The Movies

The flimsy sets held together with gaffer-tape we can accept. The queue of desperate hopefuls pleading for a moment of fame outside our agent's office raises a smirk. Even funnier: our blockbuster production haemorrhaging resources because the lead actor is a drunk.

But enforcing the application of The Hero's Journey to churn out user-created epics... that's more than parody. It's cynicism.

The Hero's Journey is an infamous device used in Hollywood scriptwriting classes, a five-step plan at the heart of every formulaic film.

On the wall of Lionhead's spacious boardroom, that formula is laid out pat. A hero of humble origin (part one - Departure) is forced into a great journey or quest (part two - Initiation). The quest can be physical or internal (part three - Dragon Battle).

He meets his ideal partner along the way (part four - Romance). Then it's the finale, and the return home (part five - Return).

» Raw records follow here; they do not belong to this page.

We ran r2SCAN+D3(BJ) on Hf_i^{0} in Sn2HfS5Se (space group P3m1, No. 156) (supercell size: 36 atoms, reference: pure elements) (remark: doubtful) and found that its ΔE_f is -1.81 eV.

We ran optB86b-vdW on a neutral Hf-on-Ti antisite in a sheet of HfTiS4 (36-atom cell, from the pure elements) (remark: doubtful: it includes the strain energy of another functional's geometry) and found that its ΔE_f is -0.89 eV.

We ran PBE+rVV10L on S_Se^{0} in NaLuSSe (space group I4_1md, No. 109) (supercell size: 32 atoms, reference: pure elements) (remark: doubtful: it includes the strain energy of another functional's geometry) and found that its ΔE_f is -0.48 eV.

We ran DFT (r2SCAN) on Se_Pd^{0} in orthorhombic palladium diselenide (space group Pbca, No. 61) (24-atom simulation cell, Pd-rich chemical potentials) (remark: doubtful: it includes the strain energy of another functional's geometry) and found that its ΔE_f is 2.44 eV.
DFT results

## corundum-type V2O3 (R-3c), (10-11) surface, 7.9 Å film
r2SCAN meta-GGA results
remark: doubtful
WF: 4.40 eV
measured: V2O3 (R-3c): work function 4.9 eV (average for clean surface)

## alpha-Cu3V2O8 (P-1)
DFT (PBEsol) results
remark: doubtful: the cells may be in different spin or electronic states, so their differences needn't come from the stated change
mean density of states in a window of roughly ±0.4 eV centred on E_F: 0.319 states/eV per atom
degree of spin polarisation around E_F: -37.34 %
largest local spin magnetic moment μ_spin: 0.505 Bohr magnetons

## Rh2P2SeS (No. 4)
mBJ results
remark: doubtful
hole effective mass (harmonic mean over directions): 0.481 m₀

## Au2Ti3Zr3 (No. 25), neutral Zr antisite on the Au site (site 1 of 2), 32-atom simulation cell, with respect to the elemental phases
WC results
remark: doubtful: it includes the strain energy of another functional's geometry
defect formation energy: 2.16 eV

## Al2Ru3Mo(110) slab (No. 123), 8.4-Å-thick slab
DFT (PBEsol) results
remark: doubtful: this method may have relaxed the cell to another structure than the given one
mean density of states in a window of roughly ±0.2 eV centred on E_F: 0.925 states/eV per atom

## ZrO2 (P42/nmc), Ni substituting for Zr, 1 in 8
HSE06 hybrid DFT results
theoretical occupied-unoccupied gap: 0.000 eV
M_tot per cell: 4 Bohr magnetons
largest local spin magnetic moment μ_spin: 2.079 Bohr magnetons

## SnZnFeO4 (No. 74), Sn-site Pb, sublattice concentration 1/4
r2SCAN meta-GGA results
mean density of states in a window of roughly ±0.4 eV centred on E_F: 0.131 states/eV per atom
degree of spin polarisation around E_F: -98.55 %
M_tot per cell: 18 Bohr magnetons
largest local spin magnetic moment μ_spin: 3.791 Bohr magnetons

## Ni3Fe (Cm), neutral Ni vacancy (site 2 of 4), 32-atom cell
r2SCAN meta-GGA results
mean outward displacement of first-shell atoms from the defect site: -0.023 Å
largest atomic shift in the host crystal: 0.080 Å

## Zn5Ag7Sr (No. 5)
r2SCAN meta-GGA results
lattice parameter a: 10.67 Å
lattice parameter b: 9.386 Å
c-axis lattice parameter: 5.198 Å

## ScHfTe4 (P2/m)
r²SCAN+D3(BJ) results
mean interlayer spacing ⟨d⟩: 6.617 Å

## AlGaLa2Si4 (No. 38)
PET-MAD-S 1.6 (machine-learned potential) results
isotropic shear modulus μ (Hill approximation): 45.99 GPa
E_VRH: 111.4 GPa
highest Gamma-point phonon wavenumber of the calculated cell: 344.6 1/cm
energy relative to the composition-weighted average of La2GaAl5 and La2GaSi5 in their Amm2 forms: -24.39 meV per atom
Voigt-Reuss-Hill Poisson ratio ν_VRH: 0.211
speed of sound (longitudinal, polycrystalline): 5.000 km/s

## Ti2Pt3Zn (C2/m), (100) surface, 12.3 Å film
HSE06 hybrid DFT results
remark: doubtful: it includes the strain energy of another functional's geometry
specific surface energy: 1.94 J/m2

## Ge2Si5(100) slab (No. 12), 15.7 Å thick hydrogen-passivated film
r2SCAN meta-GGA results
conduction band minimum below the vacuum level: 3.67 eV

## Ca2GeS4 (Fddd), (001) surface, 3.8 Å film
HSE06 hybrid DFT results
theoretical bandgap energy: 3.49 eV

## Ga3BN3P (No. 156)
HSE06 hybrid DFT results
lattice parameter a: 3.182 Å
c-axis lattice parameter: 10.54 Å
calculated density: 5.260 g/cm³
mean nearest-neighbour distance: 1.859 Å
minimum nearest-neighbour distance: 1.584 Å

## pyrite PtN2, Pt-site Mn, sublattice concentration 1/16
DFT (PBEsol) results
ΔE_sub: -0.61 eV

* a-InGaZnO (In:Ga:Zn = 2:1:1), Zn atom (bonded to 4 O; 3.83 Å from the defect) at an O vacancy (charge 0; the missing O was bonded to 2 In and 1 Ga; nearest metals Ga at 1.6 Å, In at 1.7 Å, In at 2.2 Å, Zn at 3.8 Å and In at 3.9 Å): r2SCAN meta-GGA (remark: not checked against measurements; a learned potential made the glass; with the core hole its sign may differ) Zn 1s XPS binding energy shift (initial-state approximation) referenced to the mean of all Zn sites in the defect-free film 0.10 eV, Zn 1s binding energy shift in the initial-state approximation, relative to the same atom without the defect -0.03 eV
* isolated Cr⁰–In⁰ atom pair, lowest electronic state found, positive if the In end is positive: scalar-relativistic r2SCAN dipole moment at a separation of 1.2 Å -0.48 D, dipole moment at a separation of 1.3 Å -2.84 D, dipole moment at a separation of 1.4 Å -3.30 D, dipole moment at a separation of 1.5 Å -3.54 D, dipole moment at a separation of 1.6 Å -0.57 D, dipole moment at a separation of 1.8 Å -1.02 D
* bare Ta(110), ordered monolayer of the phosphonic acid C4H11O3P (R-PO(OH)2 → RPO3H* + ½ H2, R = butyl), 4.35 molecules per nm², 1 per cell: rev-vdW-DF2 count of tail torsion angles in the gauche state 0 per cell, mean count of surface attachment bonds 2 per molecule, average length of the bonds between the molecule's oxygen and surface tantalum 2.13 Å
* one K atom on free-standing monolayer 1H-MoS2 with a vacancy of one Mo and three of its S neighbours (cut from the upper face), at the transition state for passing through: r2SCAN+rVV10 signed height from the midplane of the layer, positive above -0.41 Å, Bader effective charge of K, positive for electron loss 0.72 e, Hirshfeld-partitioned spin magnetization on K 0.02 μB, spin moment of the whole cell (N↑ − N↓) 1 μB, shortest K-S distance 2.74 Å, shortest K-Mo distance 3.17 Å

Calculated properties

We ran PBEsol on a 2D form of TiTaS2Se2 and found that its ΔH_f is -1.01 eV atom⁻¹. When CuAg2Co in Pmm2 is calculated with PBEsol, the average DOS within approximately ±0.2 eV of the Fermi level is 0.952 states/eV per atom, the mean Fermi speed is 2.707 10⁵ m/s, the spin polarisation near the Fermi level is -67.93 % and the largest atomic spin magnetic moment is 1.624 μ_B.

We ran HISS + one-dimensional multiphonon theory with HSE06 coupling on C on the O site paired with interstitial H (C_O–H_i) in monoclinic HfO2 (space group P21/c) (O site in a shell of 4 Hf, mean radius 2.20 Å, charge states 0 and -1 with net moments of 1 μB and 0 μB respectively, the 0 state being metastable) (remark: one charge is never the lowest (negative U); such values missed their lab check badly, and real capture can be far faster) and found that its electron capture cross section by direct multiphonon emission at 300 K for the defect in charge state 0 is 1.7e-24 cm².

The Hero's Journey is the reason The Movies can work. Lionhead's huge team of artists fill a cavernous hanger of an office, a good football pitch's worth of cubicles and curious animation folk. They're busy prepping hours and hours worth of sequences based around The Hero's Journey, which are then applied to every genre.

It's an ideal modular template into which you'll be free to plug in your chosen stars, props, sets and scripts, simply by dragging them off the lot, and on to the stage.

There's another revelation at the heart of The Movies. It's the realisation that management games don't have to be about endless screens of statistics, economics and balancing columns of figures.

Now management is physical, more hands-on. Information appears as interconnected bubbles - and only when you request it. You don't just order stars on to a set, you drag them out of rehearsals and on to the stage. Movie scripts are physical objects, as are sets and props, even the staff.

Drag one piece on to another for surprising reactions. Handymen and starlets go well together. As do best boys and your leading man, but that's Hollywood. Scripts and handymen. Writers and booze. The potential for self destruction is enormous.

In turn, that should give birth to something special. The Hero's Journey is about to begin.